I was trying to clean up my hard disk drive on my PC the other day. I use a program called WinDirStat to show me graphically what is taking space (as an aside, this is great software and you can download it here). After running the software I noticed that I had stored photos from my phone in a few different places. Each of the 3 sections below are images from my phone stored in different locations
Unfortunately the names of the files were different in the different locations as can be seen side by side below. I think this is as a result of me using different software to transfer the photos across from time to time. Apple really doesn’t go out of its way to make it easy, of course.
So the problem is, how could I delete the doubled up files without deleting any photos that were truly different. There are some great image management tools out there – I personally love EXIF Tool https://www.sno.phy.queensu.ca/~phil/exiftool/ But I wanted to use Power Query to solve this problem.
The Approach I Took
- Create a query that links to each folder using Power Query for Excel, and set the list to “do not load”.
- Focusing on 1 folder at a time, I joined the list in the first query to the list from another query to flush out the duplicates.
- I then generated a batch file from the resulting list of matching (duplicate) files.
- I ran the batch file to delete the duplicates
Load each Folder of File Names
This is pretty standard Power Query stuff. Just select, Data\Get Data\From File\From Folder. Once the query is created, set the query to “do not load”. Repeat for each other main folder location. The only thing I did that was a bit “non-standard” was to extract the file size from the attributes column. I just clicked the expand button (1) and then deselected all the options just keeping size (2 below).
Merge Two Queries
The next thing was to merge 2 queries together. I did this by selecting 3 columns to match in the merge. I figure if the extension, the date modified, and the size are all the same, then it must be the same image. I did an “inner join”, hence just keeping those that match.

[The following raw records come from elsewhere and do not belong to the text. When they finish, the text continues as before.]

compound  symmetry  case  method  electronic density of states near the Fermi level (within about 0.4 eV) [states/eV per atom]
Co7Ti4Ge6  Im-3m, no. 229  Ga(Ge) center, 1 in 12  HSE06  0.545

Simulation summary

We ran r²SCAN on Zr3Co2Pd2Sn3 (space group I-4m2) and found that its shear modulus G is 64 GPa and its Young modulus is 167 GPa. When Cs2Sr(TeO4)(TeO3) (space group P3m1) is calculated with r²SCAN, the shear modulus G is 12 GPa and the Young modulus is 32 GPa. We ran r²SCAN on LiCo2Ga (space group I4/mmm) and found that its shear modulus G is 68 GPa and its Young modulus is 172 GPa. We ran r2SCAN+rVV10 on AgCuCdGeSe4 (space group I-4) and found that its shear modulus G is 18 GPa and its Young modulus is 49 GPa. When Ti9Co8Sn3C6 (space group P4/mmm) is calculated with r²SCAN, the shear modulus G is 124 GPa and the Young modulus is 307 GPa. We ran r²SCAN on Lu3FeCo2C3 (space group P42/mmc) and found that its shear modulus G is 73 GPa and its Young modulus is 187 GPa. When RaAt2 (space group Fm-3m) is calculated with r²SCAN, the shear modulus G is 6 GPa and the Young modulus is 16 GPa. We ran r2SCAN+rVV10 on BaAgSb (space group I41md) and found that its shear modulus G is 26 GPa and its Young modulus is 65 GPa.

Calculated properties

crystal & symmetry & case & method & calculated minimum direct band gap [eV] \\
\hline
Al2 C1 S1 & I-42d & (110) surface, d_slab = 8.9 Å & rMS-RPBEl & 1.230 \\
RbNbS3 & Cmc21 & (010) surface, 12.2 Å film & hybrid DFT (HSE06) & 0.486 \\
Pt3 S9 Se1 Sn2 & Cm & 2D slab, 2-layer & r2SCAN+D3(BJ) & 1.426 \\
Ge1 In1 Te3 & P-31m & 2D slab, 2-layer & rVV10 & 0.410 \\
As3 Ga2 In3 Sb2 & Imm2 & (010) surface, d_slab = 8.7 Å & DFT-PBEsol & 0.318 \\
Cd4 S4 Se1 Zn1 & Imm2 & (010) surface, d_slab = 4.1 Å & hybrid DFT (HSE06) & 2.931 \\
Cs1 H1 Se1 & P21/m & (010) surface, d_slab = 11.1 Å & hybrid DFT (HSE06) & 3.617 \\
S5 Se5 Sn3 Zr2 & Cm & - & HSE06+D3(BJ) & 1.253 \\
CaPt2Ge2 (space group C2/m) by r²SCAN -> ratio of absorption cross-section to particle volume for a small sphere suspended in water at wavelengths of 400 to 700 nm 19 μm²/μm³, ratio of absorption cross-section to particle volume for a small sphere suspended in water at wavelengths of 700 to 1350 nm 7.1 μm²/μm³
CaYPt10 (space group Pmmm) by r²SCAN -> ratio of absorption cross-section to particle volume for a small sphere suspended in water at wavelengths of 400 to 700 nm 16 μm²/μm³, ratio of absorption cross-section to particle volume for a small sphere suspended in water at wavelengths of 700 to 1350 nm 3.8 μm²/μm³
Zr4Rh (space group Cc) by r²SCAN -> ratio of absorption cross-section to particle volume for a small sphere suspended in water at wavelengths of 400 to 700 nm 14 μm²/μm³, ratio of absorption cross-section to particle volume for a small sphere suspended in water at wavelengths of 700 to 1350 nm 3.7 μm²/μm³
Y3Ag3Ga8 (space group Immm) by r²SCAN -> ratio of absorption cross-section to particle volume for a small sphere suspended in water at wavelengths of 400 to 700 nm 10 μm²/μm³, ratio of absorption cross-section to particle volume for a small sphere suspended in water at wavelengths of 700 to 1350 nm 3.6 μm²/μm³
LiCeGe2 (space group Pnma) by r²SCAN -> ratio of absorption cross-section to particle volume for a small sphere suspended in water at wavelengths of 400 to 700 nm 11 μm²/μm³, ratio of absorption cross-section to particle volume for a small sphere suspended in water at wavelengths of 700 to 1350 nm 4.8 μm²/μm³
Ca2Sc4P3O2 (space group I4/mmm) by r²SCAN -> ratio of absorption cross-section to particle volume for a small sphere suspended in water at wavelengths of 400 to 700 nm 11 μm²/μm³, ratio of absorption cross-section to particle volume for a small sphere suspended in water at wavelengths of 700 to 1350 nm 12 μm²/μm³
YSc2Mg8 (space group C2/m) by r²SCAN -> ratio of absorption cross-section to particle volume for a small sphere suspended in water at wavelengths of 400 to 700 nm 20 μm²/μm³, ratio of absorption cross-section to particle volume for a small sphere suspended in water at wavelengths of 700 to 1350 nm 4.3 μm²/μm³
PtAg2Au6 (space group C2/m) by r²SCAN -> ratio of absorption cross-section to particle volume for a small sphere suspended in water at wavelengths of 400 to 700 nm 27 μm²/μm³, ratio of absorption cross-section to particle volume for a small sphere suspended in water at wavelengths of 700 to 1350 nm 3.3 μm²/μm³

Simulation summary

With DFT (r2SCAN), we obtain for Ti6BeTe2 [#189] a bulk modulus K of 119 GPa.
Calculations on YRh3B2 [#191] with r2SCAN+rVV10 yield a volume per atom of 13.0 Å3/atom.
Calculations on brownmillerite-type Sr2MnGaO5 with DFT (r2SCAN) yield a net magnetization of 0.00 μB per atom.
Calculations on Bi5Ru2O12 [#12] with r2SCAN+rVV10 yield a volume per atom of 14.2 Å3/atom.
Calculations on YSi3 [#139] with DFT (r2SCAN) yield a modulus of rigidity of 54 GPa and an elastic modulus (E) of 135 GPa.
Calculations on Mg5SeS4 [R-3m] with hybrid DFT (HSE06) yield a theoretical Eg (direct) of 3.89 eV.
Calculations on Mn16GeSi15O48 [#1] with r2SCAN+U yield a formation enthalpy of -2.66 eV atom⁻¹.
With the study of doping limits (r2SCAN+rVV10, against HSE06's band edges), we obtain for In4Se3S [P63mc] an n-type doping limit below the CBM of -0.72 eV and a p-type Fermi level limit above Ev of -0.14 eV.
With DFT (r2SCAN), we obtain for Hf2MnAl3 [#166] a volume per atom of 16.9 Å3/atom.
With DFT (r2SCAN), we obtain for Gd2ZrO5 [#62] (remark: with most of the surface rearranged) a mean specific surface energy of the Wulff polyhedron of 0.88 J/m², a percentage of total facet area from the dominant form in the equilibrium morphology of 55 %, a flatness of the minimum-surface-energy crystal shape of 1.156, a degree of elongation of the equilibrium particle shape of 1.03, a sphericity of the equilibrium crystal shape of 0.86 and a ΔEf (5 nm particle) of -3.587 eV atom⁻¹.
With DFT (r2SCAN), we obtain for Ba8La15TiO32 [#12] a formation enthalpy of -3.37 eV atom⁻¹.
With DFT (r2SCAN), we obtain for HfAl2Ge [#119] a net magnetization of 0.00 μB per atom.
Calculations on CeSiO [Cmcm] with DFT (r2SCAN) yield a D_calc of 5.67 g/cm^3, a formation energy ΔEcp relative to the most competing phases of 52 meV/atom, a cohesive energy (E_coh) of 6.05 eV atom⁻¹ and a DOS at the Fermi level of 0.73 per eV per atom.
Calculations on Cu2HgSiTe4 [#111] with r2SCAN+rVV10 yield a volume per atom of 27.6 Å3/atom.
Calculations on CrTe8Se7O32 [#1] with hybrid DFT (HSE06) yield a theoretical band gap Eg of 3.36 eV.
Experimentally, MgSO4 (Cmcm) has a density of 2.93 g/cm³. Experimentally, MgSO4 (phase not stated) has a cohesive energy of 2708.1 kJ/mol (298 K). Calculations on β-MgSO4 with DFT (r2SCAN) yield a D_calc of 2.93 g/cm^3, a formation energy ΔEcp relative to the most competing phases of 5 meV/atom and a cohesive energy (E_coh) of 4.79 eV atom⁻¹.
Simulation summary

- LaYAl2O6 (R32): MACE-MPA-0 (machine-learned potential) (remark: doubtful: the cell and its end members may not have kept one structure) energy of mixing from LaAlO3 and YAlO3 in the R-3c structure 8.204 meV/atom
First-principles data

Crystal	Symmetry	System	Method	Remark	Result
Ti3Nb3Sn2	#155	(10-11) surface	r2SCAN meta-GGA	on (10−11), with the saddle 0.66 eV below the gas	dissociative adsorption barrier of gas-phase H2O (r2SCAN) 0.00 eV
Ti3SbN	#63	(130) surface	r2SCAN meta-GGA	on (130), with the saddle 0.53 eV below the gas	dissociative adsorption barrier of gas-phase H2O (r2SCAN) 0.00 eV
La2Co3	#64	(010) surface	r2SCAN meta-GGA	on (010), with the saddle 0.62 eV below the gas	dissociative adsorption barrier of gas-phase H2O (r2SCAN) 0.00 eV
Ni3PtSi4	#11	(012) surface	r2SCAN meta-GGA	on (012), with the saddle 0.35 eV below the gas	dissociative adsorption barrier of gas-phase H2O (r2SCAN) 0.00 eV
Y3GaO6	#36	(110) surface	r2SCAN meta-GGA	on (110), with the saddle 1.12 eV below the gas	dissociative adsorption barrier of gas-phase H2O (r2SCAN) 0.00 eV
WCoB	Pnma	(112) surface	r2SCAN meta-GGA	on (112), with the saddle 0.42 eV below the gas	dissociative adsorption barrier of gas-phase H2O (r2SCAN) 0.00 eV
PtGaSn	P4/nmm	(101) surface	r2SCAN meta-GGA	on (101), O next to Ga, H to Pt	dissociative adsorption barrier of gas-phase H2O (r2SCAN) 0.19 eV; Ea(H2O* dissociation, r2SCAN) 0.67 eV; transition-state (TS) energy for H2O splitting at the r2SCAN level 0.195 eV; energy of dissociatively adsorbed H2O with adjacent fragments, using the r²SCAN functional -0.28 eV
hexagonal close-packed Ti	-	(11-20) surface	r2SCAN meta-GGA	on (11−20), with the saddle 0.67 eV below the gas	dissociative adsorption barrier of gas-phase H2O (r2SCAN) 0.00 eV
Hf5CuPb3	#193	(10-10) surface	r2SCAN meta-GGA	on (10−10), with the saddle 0.41 eV below the gas	dissociative adsorption barrier of gas-phase H2O (r2SCAN) 0.00 eV
MoZn3	#221	(111) surface	r2SCAN meta-GGA	on (111), with the saddle 0.02 eV below the gas	dissociative adsorption barrier of gas-phase H2O (r2SCAN) 0.00 eV
Ta5Rh	#65	(001) surface	r2SCAN meta-GGA	on the Ta7Rh4 side of (001), with the saddle 0.88 eV below the gas	dissociative adsorption barrier of gas-phase H2O (r2SCAN) 0.00 eV
Sc3Co2Ga9	#71	(001) surface	r2SCAN meta-GGA	on (001), with the saddle 0.42 eV below the gas	dissociative adsorption barrier of gas-phase H2O (r2SCAN) 0.00 eV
Computed values

HSE06 gives Li incorporated on the Ga sublattice (Li_Ga) in ordered SrGa₀.₅Al₃.₅ in P4̄m2 (site fraction 1/4) a mean density of states in a window of roughly ±0.4 eV centred on EF of 0.207 states/eV per atom.
vdW-DF-C09 predicts that the neutral S vacancy (V_S) in Pt₂TiS₂Se₄ in P3̄m1 (36-atom simulation cell) has a mean density of states in a window of roughly ±0.4 eV centred on EF of 0.335 states/eV per atom.
TM predicts that the neutral Pt vacancy (V_Pt) (site 4 of 4) in Pt₉Ti₂Zr in P4/mmm (24-atom simulation cell) (remark: doubtful: the average over energy may be far from the value at the Fermi level itself, and can even change the other way) has a mean density of states in a window of roughly ±0.4 eV centred on EF of 0.561 states/eV per atom.
PBEsol predicts that a neutral Bi-on-Ge antisite in Y4GeBi2Te in P2/m (32-atom cell) has a mean density of states in a window of roughly ±0.4 eV centred on EF of 0.227 states/eV per atom.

Computed values

r²SCAN+rVV10 predicts that Ga2Te3 in Cc has a bulk modulus of 31 GPa.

Simulation summary

Crystal, Space group, System, Method, Remark, Result
TaW6Mo, P2/m, -, DFT (PBEsol), -, mean density of states in a window of roughly ±0.4 eV centred on EF 0.436 states/eV per atom
Si7Ge6Sn, Cm, -, DFT (PBEsol), -, lattice parameter a 6.866 Å; b lattice parameter 3.964 Å; c-axis lattice parameter 22.79 Å
VSe2, -, atomically thin sheet, DFT (PBEsol), -, work function Φ 5.1 eV
Ag, R-3m, "(11-20) surface, 7.1 Å film", DFT (PBEsol), -, mean nearest-neighbour distance 2.784 Å; film thickness (nucleus to nucleus) 5.580 Å; minimum nearest-neighbour distance 2.778 Å
C49 ZrSi2, -, "(001) facet, thickness t = 7.3 Å", DFT (PBEsol), -, specific surface energy 1.8 J m⁻²
Zn2SSe, Pmc21, -, DFT (PBEsol), -, lattice parameter a 3.881 Å; b lattice parameter 6.723 Å; c-axis lattice parameter 6.373 Å; calculated density 4.830 g/cm3; mean nearest-neighbour distance 2.352 Å; average distance from S to its 4 nearest neighbors 2.330 Å
Li4Fe4PAs3, Amm2, -, DFT (PBEsol), -, formation energy -0.5 eV/atom
hexagonal Laves phase NbFe2, -, -, r2SCAN meta-GGA, -, mean density of states in a window of roughly ±0.4 eV centred on EF 1.014 states/eV per atom; spin polarization near EF 10.95 %; maximum site-projected spin moment 2.249 Bohr magnetons
InGa2As2Bi, P3m1, "tellurium dopant on a bismuth site (Te_Bi), 1 in every 4 substituted", DFT (PBE), doubtful, ΔE_sub -0.6 eV
SnGeSeTe, P4mm, "(110) facet, thickness t = 11.8 Å", DFT (PBEsol), -, ionization potential 4.4 eV
PdTiMoSe6, Cm, -, PBE+D3(BJ), -, mean atomic volume 20 Å3/atom
VMoN2, P-3m1, -, DFT (PBE), -, mean density of states in a window of roughly ±0.2 eV centred on EF 0.494 states/eV per atom; average electron speed at the Fermi level 4.757 10⁵ m/s
Si3C2Sn, P3m1, "(11-20) surface, 3.5 Å film", DFT (PBE), -, mean density of states in a window of roughly ±0.2 eV centred on EF 0.414 states/eV per atom
TiCrO4, Pmn2_1, "(100) facet, thickness t = 4.4 Å", r2SCAN meta-GGA, -, maximum site-projected spin moment 2.189 Bohr magnetons
α-BeBr2, -, "chlorine dopant on a bromine site (Cl_Br), 1 in every 20 substituted", HSE06 hybrid DFT, -, theoretical maximum gap around the Fermi energy 6.617 eV; theoretical E_LUMO − E_HOMO 6.617 eV
HfTi2N3, I4/mmm, "(110) surface, 8.7 Å film", vdW-DF-cx, -, mean density of states in a window of roughly ±0.2 eV centred on EF 0.490 states/eV per atom
Zr2Al, I4/mcm, "(101) surface, 4.2 Å film", r2SCAN meta-GGA, -, mean density of states in a window of roughly ±0.2 eV centred on EF 1.247 states/eV per atom
CuInO2, P3m1, "(11-20) surface, 8.6 Å film", revPBE, -, specific surface energy 0.5 J m⁻²
MnP-type NiSi, -, "(001) facet, thickness t = 8.3 Å", DFT (PBE), doubtful: it includes the strain energy of another functional's geometry, specific surface energy 2.0 J m⁻²
LaAu, Cmcm, -, revPBE, -, mean density of states in a window of roughly ±0.2 eV centred on EF 0.787 states/eV per atom; average electron speed at the Fermi level 4.142 10⁵ m/s
PbGeO3, C2/m, "(001) facet, thickness t = 6.7 Å", DFT (PBEsol), -, EA 3.9 eV
ScInAlN3, P3m1, -, DFT (PBEsol), -, single-crystal elastic constant C33 438.4 GPa; single-crystal elastic constant C44 111.9 GPa; Hill-averaged Poisson ratio 0.251; vL (polycrystal) 8.032 km s⁻¹; aggregate shear-wave velocity VS 4.634 km s⁻¹; Debye characteristic temperature from elastic data 695.8 K
InGa2AlSb4, R3m, "(11-20) facet, thickness t = 8.8 Å", DFT (PBE), doubtful: it includes the strain energy of another functional's geometry, specific surface energy 0.4 J m⁻²
Zn2SnGeO6, R3, "neutral tin-on-zinc antisite (Sn_Zn) (site 2 of 2), 40 atoms/cell", DFT-LDA, -, theoretical maximum gap around the Fermi energy 0.824 eV; theoretical E_LUMO − E_HOMO 0.324 eV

DFT results

TiCu₂ [Cmcm, No. 63] / DFT-PBEsol / V/N 13 Å^3/atom
iron carbodiimide [P6̄m2, No. 187] / DFT-PBEsol / calculated energy band gap 0.0 eV
AsTe [Fm3̄m, No. 225] / PBEsol+SOC / V/N 25 Å^3/atom
TiCo6Si5 [Cmmm], at 6 GPa / DFT-PBEsol / length of lattice vector a 3.971 Å / unit-cell parameter b 12.00 Å / cell length c 5.271 Å / D_calc 7.167 g/cm3 / mean nearest-neighbour distance 2.345 Å / min. Ti–1NN distance 2.416 Å
TaWV₂GeSi [Pm, No. 6] / v2-sregTM / DOS within ~0.4 eV of E_F 0.568 states/eV per atom
Pb2GeO4 [I4/mmm], at 16 GPa / hybrid DFT (HSE06) / calculated energy band gap 2.5 eV
A15 Ta₃Sn / DFT (r2SCAN) / bulk modulus K 190 GPa
Cr₄RuIr₄ [Imm2, No. 44] / DFT (r2SCAN) / V/N 13 Å^3/atom
Na₂CdGeSe₃Te [Cm, No. 8], using the Ag₂CdGeSe₃Te cell parameters / evGW0@PBEsol / calculated energy band gap 2.1 eV
Li₂BaCrO₄ [I4̄2m, No. 121], using the Li₂SrCrO₄ cell parameters / hybrid DFT (HSE06) / elastic constant C44 18.63 GPa / highest spin moment of any atom 1.623 Bohr magnetons / VRH Poisson's ratio 0.376 / polycrystalline P-wave velocity 6.055 km s⁻¹ / polycrystalline shear wave velocity 2.700 km s⁻¹ / Debye temperature from elastic wave velocities 399.0 K
Pb₄Hg₂SeTe₅ [Cm, No. 8] / DFT-PBEsol / V/N 36 Å^3/atom
LaAu [R3̄m, No. 166] / PET-OMat-S (machine-learned potential) (remark: doubtful: it relaxed to a cell whose proportions differ from the given one's by over 8%) / polycrystalline shear modulus in the Voigt-Reuss-Hill approximation 9.48 GPa / E_Hill 26.95 GPa / energy per atom referenced to the Pnma structure 113.0 meV per atom / VRH Poisson's ratio 0.421 / polycrystalline P-wave velocity 2.745 km s⁻¹ / polycrystalline shear wave velocity 1.016 km s⁻¹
Calculated properties

According to MS-B86bl, RuPdZn2 in P4/mmm, No. 123 has an average volume per atom of 14 Å^3/atom.
According to r2SCAN, MgMo2O4 in Fd-3m, No. 227 (at a pressure of 6 GPa) has an average volume per atom of 11 Å^3/atom.
According to LDA, Mo2AlC in R-3m has an average volume per atom of 13 Å^3/atom.
According to PBEsol, TaCo2Ga in I4/mmm, No. 139 has an average volume per atom of 13 Å^3/atom. Experimentally, TaCo2Ga (Fm-3m) has a volume of 12.99 Å³/atom (diffraction).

SnPtS4 (P2/m), sheet, 2 layers by HSE06@PBE → valence band maximum below the vacuum level 6.67 eV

triclinic TcAgH2Cl8 (P-1) / r²SCAN+rVV10 shifted to the HSE06 gap / refractive index at 589 nm (at 8° from c): 1.66 / refractive index at 589 nm (at 32° from a): 1.95 / refractive index at 589 nm (at 33° from b): 2.27
monoclinic calcium vanadium oxide (Ca2V3O8) (C2/m) / r²SCAN+U shifted to the HSE06 gap / refractive index at 589 nm (at 4° from a): 2.01 / refractive index at 589 nm (along b): 2.22 / refractive index at 589 nm (nearly perpendicular to the ab plane): 2.42
orthorhombic strontium tin telluride (SrSn2Te3) (Immm) / r²SCAN+rVV10 shifted to the HSE06 gap / refractive index at 589 nm (along a): 5.36 / refractive index at 589 nm (along b): 3.44 / refractive index at 589 nm (along c): 5.16
Fr2CaI2Cl2 (I4/mmm) / r²SCAN+rVV10 shifted to the HSE06 gap / refractive index at 589 nm (across c): 1.81 / refractive index at 589 nm (along c): 1.83
triclinic SbPO2F6 (P-1) / r²SCAN+rVV10 shifted to the HSE06 gap / refractive index at 589 nm (at 38° from c): 1.47 / refractive index at 589 nm (at 55° from c): 1.48 / refractive index at 589 nm (at 31° from b): 1.49
C15H18N4O2 (P-1) / r²SCAN+rVV10 shifted to the HSE06 gap / refractive index at 589 nm (at 22° from c): 1.68 / refractive index at 589 nm (at 59° from b): 1.81 / refractive index at 589 nm (at 31° from b): 1.82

Note that I didn’t use date created, as this is the date the file was copied to my PC rather than the date the photo was created on the phone.
In this merge query, I also created a full path to each file I wanted to delete by merging the path and file name column as shown below.
And I then prepended the DOS command del (including a space) to the front of the file names.
This left me with the exact batch commands I needed to delete the duplicates
Before moving on, I decided to do some quick checks to make sure what I had done was what I expected. I duplicated the merge query. In this new copy, I edited the query to give me a side by side list of the full file path and names for both folder locations. I could then use this list to to a spot check on the images.
I picked a few rows at random and checked both images. Everything was fine.
Create the Batch File
This is pretty simple. I simply cut and pasted the “to be deleted” list into notepad and then saved the file. I called the file c:\users\matt\delme.bat
Finally I ran the batch file (found it in Windows Explorer and double clicked to execute). Actually the first attempt didn’t work because I had to add double quotes around the file names. I fixed that in my query and repeated the process. Then I went back to my Power Query workbook and hit refresh – no more duplicates
Before 416.6 GB space used
After deletions it was 373.3 GB, a space savings of more than 40GB – well worth the effort.